Catholics/Further on why God created man
Expert: Griff Ruby - 1/21/2009
QuestionHi,
Thanks for your reply. You wrote:
"It is love that desires a universe full of beings capable of making their own choices and of choosing to love each other and their Creator. The desire for such a scenario is no actual need, as if God would starve etc., but a wish that we humans, by virtue of our own makeup as well, also share (though it may in many cases be overwhelmed by other desires)."
I couldn't find answer to my question "why God created man" in the above paragraph. Can you please explain more clearly?. Let me restate my question. You wrote that God created man so that He can have fellowship with him. I asked since God is not in need of anything, why does He needs that fellowship. Also why He created especially when He knows that there is a possibility that humans may stray and do worst deeds.
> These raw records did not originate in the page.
Relaxed point defects in GaAl3P4 (P-43m)

Each is one defect in a periodic cell, named by the atoms that it adds and removes. Nearby atoms may have rearranged, and its site needn't be the most stable one. Unless it was free, the lattice is the bulk crystal's, which may come from another functional.

Cr in place of one Al atom (Al17CrGa6P24, charge +2, atomic moments summing to 1.4 μB), loosely relaxed in r2SCAN:
48
Lattice="-5.4738 -5.4738 5.4738 -5.4738 5.4738 5.4738 -5.4738 0 -10.9475" pbc="T T T"
P -9.562 -1.36 -6.857
P -6.802 1.409 -6.862
Al -8.202 -2.716 -5.478
Ga -10.905 0.009 -5.493
Ga -5.427 -0.032 -5.466
Al -8.217 2.76 -5.477
P -9.622 -4.058 -4.089
P -12.282 -1.38 -4.092
P -6.838 -1.361 -4.112
P -9.563 1.381 -4.116
Al -8.208 0.002 -2.765
Cr -10.95 -2.727 -2.737
Al -13.682 -0.001 -2.715
Al -2.732 -0.021 -2.742
Al -10.945 2.725 -2.743
Al -5.483 2.724 -2.724
P -9.611 -1.382 -1.39
P -4.093 -1.384 -1.378
P -12.328 1.383 -1.368
P -6.849 1.352 -1.362
P -9.575 4.091 -1.377
Al -8.205 -2.753 -0.007
Ga -10.985 0.009 0.009
Ga -5.474 -0.031 -0.012
Al -8.214 2.715 -0.003
P -9.578 -4.089 1.368
P -12.327 -1.359 1.376
P -6.846 -1.379 1.357
P -9.571 1.346 1.362
P -4.104 1.368 1.361
P -6.848 4.089 1.367
Al -5.461 -2.747 2.716
Al -8.211 -0.029 2.735
Al -2.735 -0.012 2.697
Al -10.939 2.719 2.729
Al -5.484 2.714 2.737
Al -13.686 -0.007 2.762
P -6.842 -4.088 4.094
P -9.575 -1.379 4.111
P -6.853 1.346 4.106
P -12.314 1.369 4.103
Al -8.211 -2.753 5.472
Ga -10.948 -0.025 5.474
Al -8.209 2.715 5.472
Ga -5.514 5.45 5.455
P -9.567 1.349 6.835
P -6.84 4.091 6.84
P -9.585 -1.363 9.575

Cu in place of one Al atom (Al17CuGa6P24, charge -2), relaxed in r2SCAN:
48
Lattice="-5.4738 -5.4738 5.4738 -5.4738 5.4738 5.4738 -5.4738 0 -10.9475" pbc="T T T"
P -6.84 -1.362 -9.577
Al -8.178 0.021 -8.161
P -6.801 1.408 -6.885
P -9.575 -1.376 -6.84
Ga -5.536 0.02 -5.502
Al -8.179 2.686 -5.504
Al -8.245 -2.786 -5.443
Ga -10.981 -0.042 -5.436
P -9.623 -4.066 -4.063
P -12.273 -1.414 -4.062
P -6.861 -1.378 -4.096
P -9.58 1.366 -4.103
P -4.109 1.368 -4.111
Al -13.643 -0.034 -2.773
Cu -10.95 -2.745 -2.74
Al -5.491 -2.735 -2.738
Al -8.254 -0.034 -2.702
Al -2.738 0.018 -2.736
Al -10.951 2.726 -2.737
P -6.86 -4.103 -1.371
P -15.034 -1.378 -1.377
P -9.623 -1.415 -1.414
P -4.108 -1.366 -1.371
P -12.318 1.364 -1.369
P -6.849 1.375 -1.371
P -9.584 4.11 -1.372
Al -8.253 -2.696 -0.033
Ga -16.361 0.02 0.026
Ga -10.915 -0.044 -0.039
Ga -5.476 0.012 0.009
Al -8.221 2.747 -0.004
P -12.324 -1.374 1.366
P -6.85 -1.371 1.375
P -9.587 1.376 1.37
P -4.092 1.37 1.374
P -6.842 4.109 1.372
Al -10.953 -2.733 2.725
Al -5.472 -2.733 2.748
Al -13.721 0.023 2.688
Al -8.213 0.016 2.738
Al -5.459 2.74 2.74
P -6.841 -4.105 4.113
P -9.575 -1.373 4.1
P -6.837 1.377 4.103
Al -8.172 -2.697 5.508
Ga -10.949 0.011 5.463
Al -8.204 2.746 5.479
P -9.576 1.373 6.845

Cu in place of one Al atom (Al17CuGa6P24, atomic moments summing to 1.2 μB), relaxed in r2SCAN:
48
Lattice="-5.4738 -5.4738 5.4738 -5.4738 5.4738 5.4738 -5.4738 0 -10.9475" pbc="T T T"
P -6.847 -1.347 -9.562
Al -8.219 0.026 -8.2
P -6.873 1.447 -6.868
P -9.579 -1.37 -6.839
P -9.6 4.12 -6.817
Al -8.189 -2.739 -5.483
Ga -5.474 0.05 -5.521
Al -8.234 2.741 -5.462
Ga -10.944 -5.425 -5.431
Ga -10.949 -0.047 -5.428
P -9.546 -4.036 -4.075
P -6.824 -1.352 -4.134
P -9.59 1.364 -4.095
P -12.318 -1.417 -4.03
Cu -10.949 -2.808 -2.751
Al -8.21 -0.017 -2.759
Al -13.693 -0.009 -2.717
Al -2.736 0.005 -2.735
Al -10.949 2.744 -2.736
Al -5.472 2.731 -2.735
P -9.594 -1.424 -1.437
P -4.098 -1.376 -1.374
P -12.308 1.366 -1.379
P -6.855 1.36 -1.377
P -9.574 4.125 -1.386
Al -8.212 -2.752 -0.029
Ga -10.951 -0.046 -0.045
Ga -5.481 -0.008 -0.006
Al -8.217 2.742 -0.013
P -9.575 1.349 1.344
P -9.574 -4.097 1.362
P -12.315 -1.373 1.37
P -6.857 -1.375 1.357
P -4.132 1.366 1.376
P -6.85 4.099 1.375
Al -5.479 -2.736 2.737
Al -13.672 0.022 2.724
Al -8.214 -0.005 2.737
Al -10.939 2.738 2.714
Al -5.487 2.736 2.761
P -6.847 -4.093 4.115
P -9.569 -1.377 4.115
P -6.851 1.346 4.132
P -12.294 1.368 4.098
Al -8.214 -2.75 5.504
Ga -10.943 -0.007 5.478
Al -8.206 2.743 5.489
P -9.575 1.367 6.851

Cu in place of one Al atom (Al17CuGa6P24, charge +2, atomic moments summing to 1.1 μB), relaxed in r2SCAN:
48
Lattice="-5.4738 -5.4738 5.4738 -5.4738 5.4738 5.4738 -5.4738 0 -10.9475" pbc="T T T"
P -6.844 -1.351 -9.568
P -9.553 -1.356 -6.858
P -6.841 1.465 -6.847
Al -8.17 -2.708 -5.507
Ga -10.922 -0.035 -5.475
Ga -5.423 0.045 -5.493
Al -8.251 2.773 -5.441
P -9.591 -4.008 -4.088
P -12.311 -1.457 -4.09
P -6.819 -1.355 -4.133
P -9.597 1.345 -4.095
Al -8.212 -0.033 -2.772
Cu -10.951 -2.733 -2.738
Al -13.688 -0.031 -2.705
Al -2.737 -0.012 -2.738
Al -10.949 2.747 -2.735
Al -5.499 2.726 -2.725
P -6.815 -4.089 -1.364
P -9.597 -1.462 -1.376
P -4.096 -1.373 -1.366
P -12.305 1.347 -1.378
P -6.872 1.338 -1.374
P -9.577 4.123 -1.38
Al -8.175 -2.772 0.027
Ga -10.974 -0.034 -0.002
Ga -5.481 -0.016 -0.007
Al -8.209 2.735 -0.01
P -9.563 1.344 1.347
P -9.579 -4.089 1.387
P -12.344 -1.354 1.39
P -6.837 -1.371 1.371
P -4.135 1.383 1.365
P -6.85 4.101 1.368
Al -5.451 -2.744 2.721
Al -8.213 -0.019 2.737
Al -2.728 0.051 2.697
Al -10.923 2.732 2.719
Al -13.688 0.049 2.773
Al -5.502 2.732 2.755
P -6.845 -4.085 4.088
P -9.589 -1.375 4.099
P -6.859 1.342 4.129
P -4.135 4.118 4.132
Al -8.248 -2.769 5.447
Ga -5.524 -5.429 5.484
Ga -10.941 -0.015 5.478
Al -8.215 2.732 5.484
P -9.556 1.341 6.848

Cu in place of one Al atom (Al17CuGa6P24, charge +4), loosely relaxed in r2SCAN:
48
Lattice="-5.4738 -5.4738 5.4738 -5.4738 5.4738 5.4738 -5.4738 0 -10.9475" pbc="T T T"
P -6.945 1.332 -6.872
P -9.64 4.121 -6.739
Al -8.186 -2.58 -5.459
Ga -10.829 0.013 -5.477
Ga -5.446 0.038 -5.499
Al -8.229 2.744 -5.435
P -10.194 -3.488 -4.354
P -11.743 -1.955 -4.304
P -6.812 -1.312 -4.084
P -9.564 1.357 -4.063
Al -2.793 -0.066 -2.8
Al -10.961 2.739 -2.752
Al -8.118 0.085 -2.719
Al -13.978 0.281 -2.415
Cu -10.973 -2.684 -2.214
P -4.108 -1.39 -1.379
P -9.498 -1.294 -1.398
P -6.786 1.415 -1.356
P -9.608 4.078 -1.359
P -12.313 1.414 -1.288
Al -8.19 -2.774 -0.013
Ga -10.931 0.017 0.025
Ga -5.475 -0.011 -0.022
Ga -0.178 0.007 0.005
Al -8.193 2.709 0.016
P -9.573 -4.091 1.337
P -12.26 -1.4 1.344
P -6.859 -1.352 1.326
P -1.411 -1.4 1.376
P -9.534 1.342 1.382
P -4.148 1.36 1.388
P -6.84 4.084 1.367
Al -5.522 -2.763 2.66
Al -2.771 -0.015 2.673
Al -10.912 2.73 2.702
Al -10.871 -2.743 2.764
Al -8.172 -0.021 2.762
Al -5.507 2.731 2.764
Al -13.4 -0.287 3.01
P -6.911 -4.13 3.985
P -4.132 -1.401 4.021
P -12.267 1.38 4.102
P -9.511 -1.375 4.153
P -6.816 1.318 4.162
Al -8.205 2.725 5.44
Al -8.239 -2.862 5.46
Ga -10.936 -0.059 5.485
P -9.571 1.354 6.802

Cu in place of one Al atom (Al17CuGa6P24, charge -1, atomic moments summing to 0.6 μB), relaxed in r2SCAN:
48
Lattice="-5.4738 -5.4738 5.4738 -5.4738 5.4738 5.4738 -5.4738 0 -10.9475" pbc="T T T"
P -6.835 -1.343 -9.568
Al -8.187 0.056 -8.193
P -6.838 1.461 -6.853
P -9.549 -1.361 -6.847
P -9.59 4.107 -6.829
Al -8.192 -2.763 -5.486
Ga -5.498 0.055 -5.503
Al -8.232 2.717 -5.46
Ga -10.921 -5.42 -5.449
Ga -10.97 -0.062 -5.444
P -9.586 -4.019 -4.095
P -12.309 -1.459 -4.09
P -6.835 -1.364 -4.121
P -9.597 1.342 -4.089
Al -13.656 -0.056 -2.753
Cu -10.946 -2.747 -2.741
Al -8.246 -0.058 -2.722
Al -2.738 0.002 -2.736
Al -10.949 2.734 -2.736
Al -5.504 2.735 -2.746
P -6.84 -4.094 -1.361
P -9.594 -1.46 -1.377
P -4.103 -1.374 -1.367
P -12.302 1.342 -1.385
P -6.865 1.351 -1.375
P -9.586 4.13 -1.381
Al -8.209 -2.723 0.013
Ga -10.926 -0.058 -0.03
Ga -5.479 -0.001 0.006
Al -8.224 2.745 -0.015
P -9.58 -4.099 1.38
P -12.344 -1.36 1.374
P -6.834 -1.373 1.388
P -9.579 1.363 1.357
P -4.11 1.38 1.36
P -6.848 4.1 1.368
Al -5.449 -2.734 2.746
Al -8.213 0.006 2.739
Al -13.709 0.054 2.714
Al -10.949 2.738 2.727
Al -5.477 2.735 2.748
P -6.844 -4.097 4.095
P -9.593 -1.375 4.086
P -6.845 1.362 4.122
Al -8.214 -2.721 5.462
Ga -10.945 0 5.468
Al -8.202 2.746 5.492
P -9.563 1.354 6.851

Cu in place of one Al atom (Al17CuGa6P24, charge +1, atomic moments summing to 1.7 μB), relaxed in r2SCAN:
48
Lattice="-5.4738 -5.4738 5.4738 -5.4738 5.4738 5.4738 -5.4738 0 -10.9475" pbc="T T T"
P -6.82 1.397 -6.864
P -9.587 4.115 -6.83
Al -8.217 -2.713 -5.471
Ga -10.928 -0.008 -5.474
Ga -5.441 0.012 -5.486
Al -8.207 2.76 -5.476
P -9.613 -4.069 -4.077
P -12.286 -1.397 -4.077
P -6.838 -1.359 -4.115
P -9.577 1.373 -4.114
Al -8.216 -0.002 -2.763
Cu -10.952 -2.739 -2.734
Al -13.68 -0.005 -2.711
Al -2.739 -0.002 -2.738
Al -10.949 2.74 -2.736
Al -5.48 2.733 -2.723
P -9.61 -1.398 -1.399
P -4.103 -1.373 -1.375
P -12.323 1.375 -1.358
P -6.856 1.353 -1.37
P -9.573 4.099 -1.37
Al -8.215 -2.758 -0.008
Ga -10.969 -0.008 -0.004
Ga -5.477 -0.012 -0.005
Ga -0.036 0.013 0.01
Al -8.204 2.731 0.002
P -9.581 -4.095 1.376
P -12.326 -1.36 1.382
P -6.854 -1.373 1.358
P -1.377 -1.375 1.37
P -9.571 1.355 1.36
P -4.118 1.372 1.369
P -6.845 4.103 1.375
Al -5.47 -2.742 2.721
Al -8.21 -0.01 2.737
Al -2.729 0.016 2.712
Al -10.943 2.732 2.726
Al -5.484 2.734 2.747
Al -13.696 0.017 2.762
P -6.843 -4.095 4.097
P -9.569 -1.373 4.113
P -4.1 -1.362 4.093
P -12.306 1.371 4.106
P -6.851 1.356 4.115
Al -8.208 -2.757 5.481
Ga -10.946 -0.012 5.476
Al -8.219 2.73 5.473
P -9.568 1.351 6.843

Cu in place of one Al atom (Al17CuGa6P24, charge +3, atomic moments summing to 0.6 μB), loosely relaxed in r2SCAN:
48
Lattice="-5.4738 -5.4738 5.4738 -5.4738 5.4738 5.4738 -5.4738 0 -10.9475" pbc="T T T"
P -6.905 -1.371 -9.507
P -6.916 1.465 -6.817
Al -8.146 -2.548 -5.522
Ga -5.409 0.126 -5.546
Al -8.312 2.736 -5.432
P -6.695 -1.284 -4.178
P -9.657 1.349 -4.084
P -9.192 -3.587 -3.642
Al -8.171 0.011 -2.888
Cu -11.194 -2.834 -2.834
Al -2.756 0.007 -2.756
Al -5.492 2.72 -2.707
Al -10.942 2.761 -2.711
P -9.136 -2.109 -2.08
P -6.909 1.33 -1.395
P -12.369 1.402 -1.367
P -9.585 4.13 -1.367
P -4.083 -1.34 -1.347
Al -8.113 -2.881 0.017
Ga -5.508 -0.008 -0.024
Al -8.205 2.76 -0.022
Ga -11.261 0.296 0.314
P -6.879 -1.372 1.328
P -9.579 -4.063 1.369
P -12.383 -1.388 1.406
P -9.531 1.366 1.369
P -4.176 1.37 1.362
P -6.855 4.106 1.377
Al -5.482 -2.717 2.716
Al -2.802 0.069 2.735
Al -5.541 2.7 2.743
Al -10.877 2.78 2.739
Al -8.223 -0.047 2.757
Al -13.61 -0.011 2.879
P -6.883 -4.044 4.094
P -9.587 -1.402 4.108
P -4.15 -1.32 4.106
P -12.14 1.324 4.136
P -6.895 1.342 4.134
P -4.149 4.097 4.128
Ga -5.8 5.238 5.247
Al -8.279 -2.758 5.504
Ga -10.872 -0.045 5.542
Ga -5.539 -0.034 5.51
Al -8.249 2.717 5.494
P -6.931 -1.388 6.891
P -9.579 1.369 6.891
Al -8.267 -0.005 8.246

You wrote that God wants to test us whether we humans are showing love towards physically or mentally deformed persons. Why does He make some creatures in trouble and distress in order to test other creatures?
AnswerHowever inconvenient they can be, life's challenges are what makes life so interesting. If everyone was just born in Heaven and knew nothing else, how boring would that be? Heaven is no mere place of ease and comfort, but meant to be the winner's circle, so to speak. There is nothing more wonderful than seeing someone rise to meet some challenge, and the more impressive the odds, the greater the triumph itself is. But without odds it wouldn't be real, and with odds there is always the possibility that the person will fail in that particular challenge.
There is a rather interesting line that comes at the end of the movie "City of Joy" (worth seeing - this might also give you some insight into the question, the whole difference between seeing people as mere mouths to feed versus coming to know them and appreciate their accomplishments and true character), in which one man (a Hindu) says to the other, "The gods have not made it easy to be a human being," to which the other man responds (having learned the lesson) "That's what makes it feel so G-D-ed wonderful to beat the odds!"
But getting back to the basic question as to why Mankind is created, the basic answer boils down to the fact that God loves us. To understand love is to understand why the creation of Mankind (or at least something very like) would have to have been inevitable. But to one who does not understand love I am not sure there exists any way to explain it. Have you never watched a movie or read a story, and rejoiced to see the good guy triumph or attain whatever goal he sought? To be capable of such feeling even over a mere fictional character, how much more great the value of the struggles of real characters?
I think I have pursued this topic as far as I can. I hope this helps, God bless!